One straightforward solution to this problem is to sequentially process the data on the GPU in batches. They partition the data into 16GB chunks and load these chunks into the GPU memory sequentially.

They set out to create a technique that determines which smaller part of the data is most important to the training algorithm at any given time. For most datasets of interest, the importance of each data-point to the training algorithm is highly non-uniform, and also changes during the training process. By processing the data-points in the right order the model can learn more quickly.

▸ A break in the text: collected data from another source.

r2SCAN0 gives O4SnTi [F-43m, No. 216] a calculated lowest direct band-gap energy E_dir of 6.881 eV. HSE06@PBE predicts that Al2BaO6Zr [R32, No. 155] has a calculated lowest direct band-gap energy E_dir of 5.038 eV. DFT-r2SCAN gives scheelite SrWO4 [I41/a] a calculated lowest direct band-gap energy E_dir of 4.846 eV. HSE06@PBE predicts that AuInS3 [Cc, No. 9] (+0.75% (001) biaxial strain) has a calculated lowest direct band-gap energy E_dir of 2.427 eV. GW (G0W0@PBE) gives HfO4Sn [F-43m, No. 216] a calculated lowest direct band-gap energy E_dir of 6.158 eV. RPBE predicts that ordered Mg0.25Zn0.75S [Pm, No. 6] (under uniaxial strain of +2.4% in the [010] direction, other dimensions fixed) has a calculated lowest direct band-gap energy E_dir of 2.287 eV. Measurements on Mg0.25Zn0.75S (alloy, P63mc) find a band gap of 3.95 eV (film, 300 K, optical transmission). HSE03 gives epsilon-indium(II) selenide (-1.5% (0001) biaxial strain) a calculated lowest direct band-gap energy E_dir of 1.188 eV. When unstrained InSe (P-6m2) is measured, the band gap is 1.31 eV (4 K, near-band-edge photoluminescence peak). PBE0@PBE gives Na2OS [P31m, No. 157] (-2% (0001) biaxial strain) a calculated lowest direct band-gap energy E_dir of 3.555 eV. DFT-HSE06 gives Li2MoO6Sn [R3, No. 146] a calculated lowest direct band-gap energy E_dir of 3.555 eV. B3LYP gives ordered InP0.5As0.5 [P-4m2, No. 115] a calculated lowest direct band-gap energy E_dir of 1.085 eV. B3LYP gives Pb2ZrTiO6 [P4mm] a calculated lowest direct band-gap energy E_dir of 4.538 eV. DFT (LDA) predicts that Pb7S5Te2 [C2/m] has a calculated lowest direct band-gap energy E_dir of 0.225 eV. PBE+D3(BJ) predicts that InGa3TeSe3 [P3m1] (-2.4% biaxial strain in the (0001) plane, other dimensions held) has a calculated lowest direct band-gap energy E_dir of 0.758 eV. DFT (LDA) gives cubic SrTiO3 [Pm-3m] (at 6 GPa) a calculated lowest direct band-gap energy E_dir of 2.164 eV. In the lab, SrTiO3 (cubic perovskite, Pm-3m) at ambient pressure shows a smallest direct gap of 3.75 eV. DFT-PBE gives ordered In0.5Al0.5N [Pmc2_1, No. 26] (+2.4% (001) biaxial strain) a calculated lowest direct band-gap energy E_dir of 1.208 eV. Experimentally, In0.5Al0.5N (alloy, wurtzite, P63mc) has an optical gap of 2.56 eV (film, sputtered on sapphire, degenerate n-type 10^20-10^21 cm-3, Burstein-Moss shifted). DFT (LDA) predicts that AlAsGa2Sb2 [Imm2, No. 44] has a calculated lowest direct band-gap energy E_dir of 0.266 eV.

crystal	symmetry	system	theory	average outward relaxation of the first-neighbor shell around the defect [Å]	displacement d_max of the most displaced host atom [Å]
In4Ag5Au3	P3m1	neutral silver antisite on the indium site (site 2 of 4), 48-atom cell	r²SCAN	-0.025	0.056
MoTiNb2C4	I-4m2	neutral niobium antisite on the titanium site, 32-atom cell	r²SCAN	0.026	0.109
Ga3InP2As2	Amm2	neutral gallium vacancy (site 1 of 2), 32-atom cell	r²SCAN	-0.137	0.354
VTa2TiSi8	C2	neutral tantalum vacancy, 36-atom cell	r²SCAN	-0.120	0.236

First-principles data

Al3B2Ru4 in P4/mmm, V_B (q = 0), calculated in a cell of 36 atoms / hybrid DFT (HSE06) / density of states within about 0.4 eV of the Fermi energy: 0.265 states/eV per atom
Simulation summary

* monoclinic Bi₂Se₂Te in Pm: DFT (LDA) (remark: doubtful: the gap is so narrow that the bands may be crossed or inverted) theoretical direct gap Eg,dir 0.082 eV [experimental value: Bi2Se2Te (alloy, R-3m): band gap = 0.25 eV (ARPES at 10-80 K)]
* Cr3NbZr2N6 in P3m1: hybrid DFT (HSE06) theoretical bandgap energy 0.0 eV
* rhombohedral Sc₄AuAg₂Al in R-3m: BEEF-vdW density of states within about 0.2 eV of the Fermi energy 0.920 states/eV per atom
* CsMnFeO6 in P-31m: PBEsol+DMFT (remark: not the ground state) maximum long-time d-shell magnetic moment in the paramagnetic phase 2.055 μB, max. d-shell μ_inst 2.588 μB
* tetragonal CdZnTe₂ in P-4m2, uniaxial strain ε = +2% along [110]: hybrid DFT (HSE06) theoretical direct gap Eg,dir 1.688 eV, optical transition energy (median) 5.239 eV, strain energy 1.246 meV per atom, σ_uniaxial (tensile > 0) 0.690 GPa
* tetragonal MgIrAgIn in P4₂/mmc: DFT (r2SCAN) V/N 17 Å³ per atom
* hexagonal UReB₃ in P6₃/mmc, uniaxial strain ε = +2.4% along [11-20]: DFT (r2SCAN) density of states within about 0.2 eV of the Fermi energy 0.702 states/eV per atom, strain energy 10.33 meV per atom, σ_uniaxial (tensile > 0) 11.76 GPa
* orthorhombic TiV₂Ta₃Ge₃ in Amm2: PBEsol+DMFT maximum long-time d-shell magnetic moment in the paramagnetic phase 0.645 μB, max. d-shell μ_inst 1.948 μB, quasi-particle mass in units of the bare band mass 1.391
* Sr2IrPt3Al4 in P-4m2: DFT (PBEsol) V/N 19 Å³ per atom
* orthorhombic BaYAgSe₃ in Cmcm, +2% biaxial strain parallel to (001): DFT (PBEsol) V/N 27 Å³ per atom [experimental value: unstrained BaYAgSe3 (Cmcm): volume = 26.36 Å³/atom (diffraction)]
* tetragonal Ir₁₂Co₂Ru in I4/m: DFT (PBEsol) density of states within about 0.4 eV of the Fermi energy 1.050 states/eV per atom, spin polarisation in the vicinity of the Fermi level -2.34 %, largest local magnetic moment (spin contribution) 1.086 μB
* CuAl2-type Mo₂B, uniaxial strain ε = +1% along [001]: DFT (r2SCAN) average transverse strain -0.300 %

Simulation summary

H-terminated Si(111) (one H per top-layer Si atom), surface Si atom (bonded to 4 Si; 0.8 Å below the surface's top heavy atom; one of 9 alike) by PBEsol ΔSCF on r2SCAN+rVV10 geometries → EB(Si 2p3/2) (E_vac = 0, calibrated to one experimental line) 104.14 eV, ΔEB(Si 2p3/2) relative to the substrate line 0.02 eV
amorphous SiO₂ surface with OH at an areal density of 4.1 nm⁻², Si atom (in C6H16NSi; bonded to N and 2 C, and to O of the surface) of the adsorbed product of the step O-H* + SiMe3(NEt2) → O-SiMe2(NEt2)* + CH4, adsorbed at an areal density of 0.69/nm² by PBEsol ΔSCF on r2SCAN+rVV10 geometries (remark: its lab check passed, but had no case like this; one small patch, and a learned potential made the glass; the surface is metastable, as it has a lower form; the product may have lower forms) → Si 2p3/2 binding energy (referenced to the vacuum level of the adsorbate-free surface, calibrated to one measured line) 106.86 eV, ΔEB(Si 2p3/2) relative to the substrate line -1.73 eV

Simulation summary

Within hybrid DFT (HSE06), the (100) surface of Ga2BN2P (Imm2) (9.6 Å film) is found to have a surface formation energy of 1.17 J m⁻². The (100) surface of Hf2Ta3Si4 (P21/c) (12.8 Å film) was studied in DFT (r2SCAN), where its average nearest-neighbor distance equals 2.548 Å, its slab thickness between the outermost nuclei equals 11.84 Å and its shortest interatomic contact equals 2.379 Å. The (10-10) surface of Hf3PtCu2Zn3 (P-62m) (17.7 Å film) was studied in GAM (remark: doubtful: it includes the strain energy of another functional's geometry), where its surface formation energy equals 2.24 J m⁻². Within GW (G0W0 from r2SCAN), a sheet of PbZnTe2 (P3m1) (2 layers) is found to have a theoretical band-gap energy of 1.86 eV. Within DFT (LDA), SrCaPd2O6 (Amm2) is found to have a mean atomic volume of 11.2 Å3/atom. The (100) surface plane of Bi2Se2Te (Immm) (8.5 Å film) was studied in DFT (PBEsol), where its ionization energy equals 5.24 eV. An atomically thin sheet of InGaS3 (Cmc21) (2 layers) was studied in MACE-MPA-0+D3(BJ) (machine-learned potential), where its energy of cleavage equals 0.35 J m⁻². Within DFT (PBEsol), Fe4Co (Fmmm) is found to have a near-Fermi-level density of states (DOS, window half-width ≈ 0.2 eV) of 0.985 states/eV per atom, a spin polarization near the Fermi level of 10.52 % and a largest local spin magnetic moment μ_spin of 2.424 Bohr magnetons. SrScCuSeTe2 (Cmcm) was studied in r2SCAN+D3(BJ)-ATM+SOC, where its ΔH_f equals -1.44 eV/atom. Within hybrid DFT (HSE06), Sn substituting for Ga (SnGa) (site 1 of 2) in BaGa2O4 (Cc) (1 in 8) is found to have a theoretical widest DOS gap near the Fermi level E_F of 2.190 eV, a theoretical electronic gap between occupied and empty levels of 1.234 eV, a net μ_spin per cell of 1 Bohr magnetons and a largest local spin magnetic moment μ_spin of 0.161 Bohr magnetons. A (110) film of MnAl4 (about 9 Å thick ({210} on the underlying cubic axes), with In for the outermost Al) was studied in optPBE-vdW, where its magnetic moment per atom equals 0.27 Bohr magnetons per atom. ordered MoS1.5Te0.5 (Pmc21) was studied in TASK, where its hole eff. mass (directional harmonic avg.) equals 0.938 mₑ.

Simulation summary

formula & symmetry & system & functional & remark & substitution energy E$_{sub}$ [eV] \\
\hline
rhombohedral Ge$_4$TeSe$_3$ & R3m & P$_{Te}$, on 1 of 4 sublattice sites & WC & doubtful: it includes the strain energy of another functional's geometry & 0.4 \\
Y$_2$BNBr$_2$ & - & O$_{N}$ in a sheet, on 1 of 4 sublattice sites & PW91 & doubtful: it includes the strain energy of another functional's geometry & -2.3 \\
InSb$_3$Te$_6$ & - & Bi$_{Te}$ (site 5 of 6) in a sheet, on 1 of 12 sublattice sites & GGA-PBEsol & - & 0.6 \\
rhombohedral indium aluminum arsenide In$_3$Al$_2$As$_5$ & R3m & Mg$_{In}$ (site 2 of 3), on 1 of 12 sublattice sites & r²SCAN+rVV10 & doubtful: it includes the strain energy of another functional's geometry & 0.0 \\
cubic CsKAgGaF$_6$ & F$\bar{4}$3m & Rb$_{Cs}$, on 1 of 4 sublattice sites & GGA-PBE & - & -0.1 \\
TaSn$_2$S$_3$Se$_3$ & - & I$_{S}$ (site 1 of 3) in a sheet, on 1 of 9 sublattice sites & GGA-PBEsol & doubtful: it includes the strain energy of another functional's geometry & -0.1 \\
IrSbS & Pmn21 & Se substituting for S, 1 in 8 & rev-vdW-DF2 & doubtful: it includes the strain energy of another functional's geometry & 0.3 \\
gallium arsenide GaAs & - & Ge$_{As}$, on 1 of 16 sublattice sites & GGA-PBEsol & doubtful & 1.0 \\
NbNi2Al & Fm-3m & Mo substituting for Nb, 1 in 8 & GGA-PBEsol & - & 1.0 \\
rhombohedral palladium aluminum germanide Pd$_4$Al$_3$Ge & R3 & Si$_{Ge}$, on 1 of 4 sublattice sites & GGA-PBE & - & -0.3 \\
SiGe & P3m1 & Al substituting for Si, 1 in 18 & PET-OMat-S (machine-learned potential) & - & 0.2 \\
3R-Ta$_2$CS$_2$ & - & Bi$_{S}$, on 1 of 14 sublattice sites & PET-OMat-S (machine-learned potential) & doubtful: it includes the strain energy of another functional's geometry & 2.0 \\
hexagonal rubidium chromium chloride Rb$_3$Cr$_2$Cl$_9$ & P6$_3$/mmc & Re$_{Cr}$, on 1 of 4 sublattice sites & r²SCAN & - & 3.6 \\
Ge2Sb2Te5 & Cm & Bi substituting for Ge (site 2 of 2), 1 in 8 & r²SCAN & doubtful: it includes the strain energy of another functional's geometry & -0.3 \\
orthorhombic lanthanum manganese silicide LaMnSi$_2$ & Cmcm & Ce$_{La}$, doped at 1 in 8, biaxially strained by -1% in the (010) plane & GGA-PBEsol & - & 0.1 \\
cinnabar CdTe & - & Sb$_{Te}$, on 1 of 12 sublattice sites & PET-OMat-S (machine-learned potential) & - & 1.1 \\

| crystal | case | method | remark | energy of formation from the perovskites, 0.75 SrTiO3 + 0.25 SrZrO3 [meV per formula unit] |
|---|---|---|---|---|
| Zr-alloyed SrTiO3 perovskite with 2 Zr on the Ti sublattice per 8 formula units | one special quasirandom structure, stress-free | r2SCAN+rVV10 | not checked against measurements | 68.3 |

DFT results

Formula & Space group & System & Theory & Remark & Result \\
\hline
CoPTi4 & I422 & - & TM & doubtful: it includes the strain energy of another functional's geometry & E_form -0.7 eV atom⁻¹ \\
Ni2Al3In & Pn-3m & - & hybrid DFT (HSE06) & - & E_form -0.4 eV atom⁻¹ \\
FeB-type hafnium monosilicide & - & +1.5% isotropic strain within the (100) plane & MACE-MPA-0 (machine-learned potential) & without LO-TO splitting & highest Γ-point phonon frequency 330 cm⁻¹ \\
CrV7 & P-4m2 & - & DFT-PBEsol & - & atomic volume 13 Å^3/atom \\
ScAgGa & P-6m2 & - & DFT (LDA) & - & density of states within about 0.2 eV of the Fermi energy 0.719 states/eV per atom; mean carrier speed at the Fermi energy 4.307 10⁵ m/s; Voigt–Reuss–Hill shear modulus 53.98 GPa; Young's modulus (Voigt–Reuss–Hill average) 138.4 GPa; C11 217.7 GPa; C12 88.74 GPa \\
Zr3Ge3Ta2C2 & Fmmm & - & DFT (r2SCAN) & doubtful: the cell and its end members may not have kept one structure & energy of mixing ΔE_mix (reference states: Zr3TaC and Ge3TaC, both in space group Pm-3m) -133.0 meV per atom \\
NiAs-type scandium monotelluride & - & -2% isotropic strain within the (11-20) plane & OFR2 & - & atomic volume 24 Å^3/atom \\
CdIn2O6Si & R-3 & - & DFT-PBEsol & - & atomic volume 11 Å^3/atom \\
GGA-PBE run on Cu2AgNi(0 1 0) surface (No. 11), 7.9 Å film (remark: doubtful) finished: D(E) averaged from about 0.2 eV below to about 0.2 eV above EF = 0.528 states/eV per atom
r²SCAN run on ordered GeS0.25Se0.75 (No. 26), free-standing 2D crystal, 1 layer (remark: doubtful: it includes the strain energy of another functional's geometry) finished: ΔHf = -0.15 eV per atom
DFT results

crystal & space group & case & functional & calculated bandgap energy [eV] & experiment \\
\hline
Lu & P6$_3$/mmc & (11$\bar{2}$0) in-plane biaxial strain of +3% & HSE & 0.0 & unstrained Lu (P63/mmc): band gap 0 eV (a metal, no gap) \\
AlGeO$_3$ & P$\bar{3}$1m & at a pressure of 10 GPa & HSE & 5.8 & - \\
Pt$_4$Ag$_3$ & I4/mmm & - & HSE & 0.0 & - \\
Mg$_2$Sn$_2$Se$_3$Te & Cm & (100) in-plane biaxial strain of -3% & CAM-B3LYP & 2.5 & - \\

First-principles data

MS-PBEl gives VSn2S3Se3 (R3, rhombohedral) (+1.2% (0001) biaxial strain) a near-Fermi-level density of states (DOS, window half-width ≈ 0.2 eV) of 0.280 states/eV per atom.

Computed values

* Mg2PtZn (Pmmn): r²SCAN width of hyperbolic range 0.00 eV, mean interband ε2 from 800 to 2500 nm 32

DFT results

ordered LaIn0.5Ga5.5 [Cm, no. 8] / revPBE (remark: doubtful: it includes the strain energy of another functional's geometry) / E_f -0.33 eV atom⁻¹
PbSiGe2(11-20) surface [R3m, no. 160], t_film = 6.3 Å / GGA-PBE / near-Fermi-level density of states (DOS, window half-width ≈ 0.2 eV) 0.279 states/eV per atom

Calculated properties

According to optB88-vdW//rev-vdW-DF2, the reaction Ni(Me-amd)2(g) + 3 SiH2I2(g) → NiSi(s) + 2 CH3NC(CH3)NCH2(g) + 2 SiHI3(g) + 3 H2(g) (Me-amd: N,N'-dimethylacetamidinate) (remark: this method missed its lab check, putting depositions too far uphill) has an electronic reaction energy of 0.78 eV, a reaction free energy with each gas at 1 bar (200 °C) of -1.34 eV, a reaction free energy with each gas at 1 bar (300 °C) of -1.70 eV and a reaction free energy with each gas at 1 bar (400 °C) of -2.07 eV.

At the r2SCAN+rVV10//rev-vdW-DF2 level, the reaction IrCl(CO)3(g) + 1/2 [AlI3]2(g) → Ir(s) + AlClI2(g) + 3 CO(g) + 1/2 I2(g) (remark: this method missed its lab check, putting depositions too far uphill) shows an electronic reaction energy of 2.55 eV, a reaction free energy with each gas at 1 bar (200 °C) of 0.34 eV, a reaction free energy with each gas at 1 bar (300 °C) of -0.08 eV and a reaction free energy with each gas at 1 bar (400 °C) of -0.49 eV.

According to optB88-vdW//rev-vdW-DF2, the reaction MoF6(g) + 3 H2O(g) → Mo(s) + 3/2 O2(g) + 6 HF(g) (remark: this method missed its lab check, putting depositions too far uphill) has an electronic reaction energy of 9.03 eV, a reaction free energy with each gas at 1 bar (200 °C) of 6.52 eV, a reaction free energy with each gas at 1 bar (300 °C) of 6.04 eV and a reaction free energy with each gas at 1 bar (400 °C) of 5.55 eV.

At the rev-vdW-DF2 level, the reaction 3 Rh(acac)(CO)2(g) + 8 SiH2I2(g) → Rh3Si4(s) + 4 SiI4(g) + 3 CH3CCH(g) + 3 CH2CO(g) + 6 CO(g) + 13/2 H2(g) + 3 H2O(g) (acac: acetylacetonate) (remark: this method missed its lab check, putting depositions too far uphill) shows an electronic reaction energy of 7.78 eV, a reaction free energy with each gas at 1 bar (200 °C) of -2.41 eV, a reaction free energy with each gas at 1 bar (300 °C) of -4.33 eV and a reaction free energy with each gas at 1 bar (400 °C) of -6.24 eV.

At the rev-vdW-DF2 level, the reaction 179/14 Ni2Si(s) + Ni(dmap)2(g) → 6/7 Ni31Si12(s) + 1/2 Si3N4(s) + SiO2(s) + 4 C(s) + 6 CH4(g) (dmap: 1-dimethylamino-2-propoxide) (remark: this method missed its lab check, putting depositions too far uphill) shows an electronic reaction energy of -9.28 eV, a reaction free energy with each gas at 1 bar (200 °C) of -13.01 eV, a reaction free energy with each gas at 1 bar (300 °C) of -13.67 eV and a reaction free energy with each gas at 1 bar (400 °C) of -14.32 eV.

At the optB88-vdW//rev-vdW-DF2 level, the reaction Rh(acac)3(g) + AlH3(N(CH3)3)(g) → RhAl(s) + N(CH3)3(g) + 3 CH2CCHCCH(g) + 6 H2O(g) (acac: acetylacetonate) (remark: this method missed its lab check, putting depositions too far uphill) shows an electronic reaction energy of 9.65 eV, a reaction free energy with each gas at 1 bar (200 °C) of 2.64 eV, a reaction free energy with each gas at 1 bar (300 °C) of 1.28 eV and a reaction free energy with each gas at 1 bar (400 °C) of -0.07 eV.

According to RPBE//rev-vdW-DF2, the reaction Ru(cymene)(chd)(g) + 32 N2O(g) → Ru(s) + 16 CO2(g) + 11 H2(g) + 32 N2(g) (chd: 1,3-cyclohexadiene, cymene: p-cymene) (remark: this method missed its lab check, putting depositions too far uphill) has an electronic reaction energy of -74.21 eV, a reaction free energy with each gas at 1 bar (200 °C) of -95.07 eV, a reaction free energy with each gas at 1 bar (300 °C) of -98.70 eV and a reaction free energy with each gas at 1 bar (400 °C) of -102.42 eV.

According to rev-vdW-DF2, the reaction Nb(CH3O)5(g) + 2 SiCl4(g) → NbSi2(s) + 5 CO(g) + 7/2 H2(g) + 8 HCl(g) (remark: this method missed its lab check, putting depositions too far uphill) has an electronic reaction energy of 15.51 eV, a reaction free energy with each gas at 1 bar (200 °C) of 4.92 eV, a reaction free energy with each gas at 1 bar (300 °C) of 3.10 eV and a reaction free energy with each gas at 1 bar (400 °C) of 1.27 eV.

First-principles data

At the DFT-r2SCAN level, Mg₅V₄O₉ (P3̄1m, No. 162) shows a net magnetization of 0.00 Bohr magnetons per atom.

According to r2SCAN+rVV10, CdIn2S4 (Fd-3m) has a mass density of 4.86 g/cm^3, an E_hull (compound itself excluded from the hull) of -43 meV atom⁻¹ and an E_coh of 3.52 eV/atom. Experimentally, it has a density of 4.85 g/cm³ (cadmoindite).

At the r2SCAN+rVV10 level, the gadolinium monoxide (213̄0) surface (P6₃/mmc, No. 194) shows an electron work function of 2.93 eV.

At the r2SCAN+rVV10 level, the Li₂HoYTe₄ (001) surface (P2/m, No. 10) shows a γ_surf of 0.51 J/m^2.

According to DFT-r2SCAN, the (110) surface of TaAu2 (I4/mmm) has an electron work function of 4.86 eV.

At the r2SCAN+rVV10 level, Cs₂InBTe₅ (P1, No. 1) shows an average volume per atom of 38.9 Å^3/atom.

At the r2SCAN+rVV10 level, Cs₃CaSn₂Br₉ (Ima2, No. 46) shows a formation energy from the elements of -1.65 eV/atom.

At the DFT-r2SCAN level, Mg₄NiO₅ (C2/c, No. 15) shows a mass density of 4.14 g/cm^3, an E_hull (compound itself excluded from the hull) of 85 meV atom⁻¹ and an E_coh of 5.11 eV/atom.

According to r2SCAN, harmonic, Sr9Mg4Sb9 (Pbam) has a r2SCAN wavenumber of the lowest Γ-point optical phonon (negative when imaginary) of 23 cm⁻¹, a max. phonon frequency at q = 0 (r2SCAN, without NAC) of 258 cm⁻¹, a lowest r2SCAN phonon frequency at zone-boundary points q = G/2 (negative if imaginary) of 14 cm⁻¹, a r2SCAN most negative phonon frequency (0 if no imaginary modes) of 0 cm⁻¹, a r²SCAN maximum phonon frequency ω_max of 265 cm⁻¹ and a r2SCAN phonon frequency averaged over all modes of 117 cm⁻¹.

At the DFT-r2SCAN level, lutetium arsenate (I4₁/a, No. 88) shows a surface energy weighted by Wulff facet area fractions of 1.22 J/m^2, a Wulff area ratio A_{hkl}/A_total for the dominant form of 37 %, a flatness of the Wulff polyhedron of 1.34, an elongation of the equilibrium morphology of 1, a Wulff shape sphericity Ψ of 0.94 and a nanoparticle formation energy (size 5 nm) of -2.446 eV/atom.

At the DFT-HSE06 level, Cr2B9P13 (P3m1) shows a calculated min. direct gap of 0.87 eV.

According to DFT-r2SCAN, Ti24Ge5N21 (R3m) has a formation energy from the elements of -1.69 eV/atom.

According to DFT-r2SCAN, NdNi2Ge2 (I4/mmm) has an average volume per atom of 16.7 Å^3/atom.

At the DFT-r2SCAN level, the Sr₃NTe (210) surface (Pm3̄m, No. 221) shows a γ_surf of 0.24 J/m^2.

At the DFT-r2SCAN level, CuInUS₃ (Cmcm, No. 63) (remark: the magnetic order is undecided) shows a net magnetization of 0.00 Bohr magnetons per atom.

At the DFT-HSE06 level, W₄TeS₇ (R3m, No. 160) shows a calculated Eg of 1.62 eV.

At the r2SCAN+rVV10, without spin-orbit coupling, over all directions level, cadmium hydroxyfluoride (Pnma, No. 62) shows an electron band mass of 0.40 m0.

According to r2SCAN+rVV10, the MgCd₂BeS₄ (011) surface (Pc, No. 7) has a γ_surf of 0.60 J/m^2.

At the DFT-r2SCAN level, Ti6RhGa (P-6m2) shows an average volume per atom of 16.2 Å^3/atom.

According to DFT-r2SCAN, GdBiTaV₅O₁₈ (P1, No. 1) has a formation energy from the elements of -2.59 eV/atom.

According to r2SCAN+rVV10, Tl₃In₂AlSe₆ (I4/mcm, No. 140) has a formation energy from the elements of -0.73 eV/atom.

According to DFT-r2SCAN, Rb₈K₈Na₇InAl₈F₄₈ (Fm3̄m, No. 225) has a formation energy from the elements of -3.42 eV/atom.

According to HSEsol, Li3I2Br (Cmc21) has an average volume per atom of 29.1 Å^3/atom.

At the DFT-r2SCAN level, AlZr₄N₃ (P6₃/mmc, No. 194) shows a bulk modulus B0 of 190 GPa.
At the r2SCAN+rVV10 level, monoclinic Rb2FeI4 in No. 4 shows a V/N of 42.3 A^3/atom.
At the hybrid DFT (HSE06) level, monoclinic CsLaTiO4 in No. 11 shows a theoretical energy band gap of 5.37 eV.
According to DFT (PBE), monoclinic Na2NbF7 in No. 5 has a magnetic moment of 0.00 Bohr magnetons per atom.
According to r2SCAN+U, monoclinic Sr4Sn3VO12 in No. 4 (remark: the magnetic order is undecided) has a magnetic moment of 0.05 Bohr magnetons per atom.
According to hybrid DFT (HSE06), tetragonal LiBSe2 in No. 122 has a V/N of 17.6 A^3/atom.
According to r2SCAN+U, monoclinic SrLa3ZnNiO8 in No. 8 has a V/N of 13.4 A^3/atom.
At the r2SCAN+rVV10 level, monoclinic Te2S7 in No. 5 shows a theoretical density of 3.30 g cm⁻³, an energy above the convex hull of competing phases of 38 meV/atom and a cohesion energy of 2.91 eV per atom.
According to DFT (r2SCAN), LaLuWO6 in P21 has a theoretical density of 7.52 g cm⁻³, an energy above the convex hull of competing phases of 14 meV/atom and a cohesion energy of 6.96 eV per atom.
According to r2SCAN+rVV10, triclinic LiNiF3 in No. 1 has a theoretical energy band gap of 3.24 eV.
According to PBEsol+U+V (U and V by linear response), monoclinic Li2NiF5 in No. 12 (element: Ni) has a highest PBEsol+U+V on-site magnetic moment of 0.87 μ_B.
At the r2SCAN+U, from the elastic constants level, monoclinic Na3Mn2SbO6 in No. 12 shows a polycrystalline longitudinal sound velocity of 6.17 km s⁻¹, a polycrystalline shear wave velocity vs of 3.54 km s⁻¹ and a θD from the elastic constants Cij of 511 K.
At the DFT (r2SCAN) level, MnSbF8 in P21 shows a theoretical density of 3.55 g cm⁻³, an energy above the convex hull of competing phases of 23 meV/atom and a cohesion energy of 3.83 eV per atom.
Computed values

At the r2SCAN+rVV10 level, La8As4PSe3 [R-3m] shows a mean Bader charge on lanthanum atoms of 1.64 e, a mean Bader charge on arsenic atoms of -1.75 e, a mean Bader charge on phosphorus atoms of -1.81 e and a mean Bader charge on selenium atoms of -1.42 e.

Computed values

1. aqueous cleavage of the Si-Si bond of SiH3-SiH3 (a cluster model of silicon) by F⁻, 3 further explicit waters, etchant at 1 mol/L, associative path: ωB97M-V/SMD//B3LYP-D4 (remark: this method missed its lab check; the change with temperature is unreliable) ΔG‡ at 80 °C (maximum rise in G from the reactants or any prior minimum) 95.7 kJ mol⁻¹, lg(k/s⁻¹) per bond from Eyring theory at 80 °C and c(etchant) = 1 mol/L -1.3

They call it DuHL for Duality-gap based Heterogeneous Learning. In addition to an application involving GPUs, the scheme can be applied to other limited memory accelerators (e.g. systems that use FPGAs instead of GPUs) and has many applications, including large data sets from social media and online marketing, which can be used to predict which ads to show users. Additional applications include finding patterns in telecom data and for fraud detection.

The new approach using DuHL achieves a 10x speed-up over the CPU.

Arxiv – Efficient Use of Limited-Memory Accelerators for Linear Learning on Heterogeneous Systems

They propose a generic algorithmic building block to accelerate training of machine learning models on heterogeneous compute systems. The scheme allows to efficiently employ compute accelerators such as GPUs and FPGAs for the training of large-scale machine learning models, when the training data exceeds their memory capacity. Also, it provides adaptivity to any system’s memory hierarchy in terms of size and processing speed. They technique is built upon novel theoretical insights regarding primal-dual coordinate methods, and uses duality gap information to dynamically decide which part of the data should be made available for fast processing. To illustrate the power of our approach we demonstrate its performance for training of generalized linear models on a large-scale dataset exceeding the memory size of a modern GPU, showing an order-of-magnitude speedup over existing approaches.